Just leave the unnecessary adjective out. Treat evolutionary science as science. Refuse to treat it as anything else. Judge it on its scientific facts or lack of facts. Such realism clarifies a significant point: True science is objective. Truth is like that. Whatever is scientifically true is theologically true.
If our current knowledge seems contradictory, it’s because we are discursive creatures  not in possession of full knowledge. We search systematically. Science and theology are, by necessity, complementary searches. We don’t need to put boundaries around God or use science to shore up our faith.
Call it a mother’s touch applied to science and theology, but (as I’ve said before ) science ought to be viewed like cooking. Both are human endeavors to discover properties of matter and manipulate those laws to produce something, be it polyelectrolytes or pepperoni pizza. Believers and non-believers can cook in the same kitchen and gather round the same table to enjoy the fruits of their labor. Sure, the grateful believer asks the Lord to bless his meal, but the atheist can observe the object of gratitude too. No one calls the process by which food gets on the table “theistic gardening” or “theistic baking” either.

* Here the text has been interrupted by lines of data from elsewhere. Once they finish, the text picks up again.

Simulation summary

## ZnAl2Se3S in Cm
r2SCAN+D3(BJ) results
remark: doubtful: it includes the strain energy of another functional's geometry
excess enthalpy over a mechanical mixture of P-42m ZnAl2Se4 and P-42m ZnAl2S4: 5.398 meV atom⁻¹

## ZnAl2Se2S2 in P2
LDA+U results
excess enthalpy over a mechanical mixture of P-42m ZnAl2Se4 and P-42m ZnAl2S4: 6.514 meV atom⁻¹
Au2 Ba1 In1 Zn1 (I4̄m2, no. 119) by DFT-PBEsol -> ρ(300 K) 27 μΩ-cm
GaAlAsSb (Pmm2), -0.5% biaxial strain in the (001) plane by DFT-r2SCAN -> minimum optical phonon frequency ω_min at the Γ point (imaginary modes negative) 70.17 cm-1, mean phonon thermal conductivity κph at a temperature of 300 K 38.55 W/mK, isotopically pure lattice thermal conductivity κ_pure at room temperature, averaged over x, y and z 39.26 W/mK
Cd1 K2 P2 Rb2 (R3̄m, no. 166) by DFT-PBEsol -> ΔHf -0.3 eV/atom
MnCo2Ge (Fm-3m), at 5 GPa by DFT-r2SCAN -> lattice constant a 5.643 Å, ρ_calc 9.072 g/cm3, avg. NN distance rNN 2.443 Å, d_min(Ge–first shell) 2.443 Å, longest Ge bond length in the first coordination shell 2.443 Å, dilatation ΔV/V -2.212 %; vs lab value: MnCo2Ge (Fm-3m) at ambient pressure: a = 5.748 Å (300 K, synchrotron anomalous X-ray powder diffraction)
LaLuO3 (P-6m2) by PET-OMat-S+D3(BJ) (machine-learned potential) (remark: without LO-TO splitting) -> highest Γ-point phonon frequency 619 cm-1
Bi1 Cd1 Cl1 O2 (P2₁/m, no. 11) by DFT-PBEsol -> ΔHf -1.2 eV/atom
CsCl-type CaO by HSE12s -> theoretical min. direct gap 5.207 eV; vs lab value: CaO (phase not stated): smallest direct gap 6.93 eV (85 K, from exciton states)
ordered In₀.₄Ga₀.₆As₀.₈Sb₀.₂ (R3m, no. 160) by DFT-PBEsol (remark: without LO-TO splitting) -> highest Γ-point phonon frequency 249 cm-1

Richard Dawkins called the term “theistic evolution” an attempt to “smuggle God in by the back door ,” and he was right. God doesn’t need us to do that. Be confident that God, who became Incarnate, makes Himself known through His creation. When we gather to assess and critique evolutionary science, the believers will praise God for his handiwork and the atheists will do whatever they do.
To grasp this confidence and clarity is to grasp why science doesn’t draw a rational person away from religion. In fact, science, like a good meal shared among friends, can even draw a searching mind closer to his Maker.